* **What you will do**
According to the blog post about the bashing bandwagon and the praise party, at what kind of office does the writer work?

* **Extracted text**
= Beginning of Section =

Saturday, June 21, 2014

Bashing Bandwagon vs Praise Party

How quick are we to join a bashing bandwagon verses a praise party? me included. That question rose to the top for me this week.
My work place was bashed on a social network this week. A customer ranted about rudeness between one co-worker to another. i privately chatted with this customer because i felt that was the adult thing to do, to tell her that i didn't appreciate the public bashing. i know, i assumed the customer would be an adult too. not so much,,,,
i work at the local tag office. NO i do not work for the state. Each tag office is privately owned and operated. They are CONTRACTED with the state. You have a choice of tag offices to frequent. My boss is one of the most wonderful ladies, i have ever known. My co-worker's are right up there with her! We get just as frustrated with the workings of the state tagging and registration rules as most of our customers do. i guess, you could say that we, as a tag office worker, are actually a go between. 
So now back to the bashing bandwagon. This customer vented on a social network about perceived rudeness between my co-worker's. Many people far and wide jumped on her bashing bandwagon. No surprise there. How quick are we to jump on the negative about a place rather than counter act with praise? i'm guilty of this also. It was pushed forward in my brain because it became personal, even though the customer said it wasn't. But she didn't say so and so, she said in general the Poteau Tag Office. Some people said may be the co-worker was having a bad day. The customer replied to be "professional" you should leave your personal issues at the door of your work. Easy to say, not so easy to do! i hope for this customer as she matures, that she can continue to be that kind of professional. 
One person made a statement that really floored me. Her statement was "forgive her for she is an idiot.......let God deal with her later." Really!?! What kind of message as a Christian did that lady just send..... My daughters did jump to the defense of my co-workers and me. i appreciate it so much. 
So the next time i see a bashing bandwagon, i'm not jumping on it. i'll try to say something to make it a praise party instead. Will it be effective, probably not. But will i do it anyway, probably so!

= End of Section =

* **Supplied data**
= Beginning of Section =

CaRuAl2 [P4/mmm, #123]
functional: SOGGA11
lowest optical phonon frequency at Γ (imaginary shown as negative): 127.1 1/cm

TaMoC2 [R3m, #160]
functional: SevenNet-0 (machine-learned potential)
lowest optical phonon frequency at Γ (imaginary shown as negative): 100.5 1/cm

Sn3Si2Ge [Imm2, #44], biaxially strained by -1% in the (001) plane
functional: LAK
calculated band-gap energy: 0.77 eV

TaZnNi [P63/mmc, #194]
functional: PET-OMat-S (machine-learned potential)
heat of formation: -0.15 eV atom⁻¹

NbSTe [P3m1, #156], in the VSTe lattice
functional: PBEsol
near-Fermi-level density of states (DOS, window half-width ≈ 0.2 eV): 0.792 states/eV per atom

AgPtNiZn [I-4m2], on the lattice of MgPtNiZn
functional: HSE06
magnetization M: 0.22 Bohr magnetons per atom

L10 VIr [P4/mmm]
functional: HSE06
heat of formation: -0.59 eV atom⁻¹

Fr2KScI6 [Fm-3m, #225]
functional: HSE06
calculated band-gap energy: 3.53 eV

Ti3MoIr2 [Cmmm, #65]
functional: MACE-MPA-0 (machine-learned potential)
heat of formation: -0.73 eV atom⁻¹

HgP2 [P63/mmc]
functional: BEEF-vdW
remark: doubtful: it relaxed to a cell whose proportions differ from the given one's by over 8%
lowest optical phonon frequency at Γ (imaginary shown as negative): 13.12 1/cm

Y3PdZn2 [P4/mmm]
functional: PET-OMat-S (machine-learned potential)
modulus of rigidity (Hill average): 31.56 GPa
Young's modulus (Voigt–Reuss–Hill average): 81.74 GPa
elastic constant C11: 104.7 GPa
elastic constant C12: 51.41 GPa
elastic constant C13: 46.85 GPa
elastic constant C33: 99.44 GPa

CuIn3As2Se2 [P-4m2, #115]
functional: HSE06
heat of formation: -0.47 eV atom⁻¹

= End of Section =

* **Exercise answer**
The local tag office.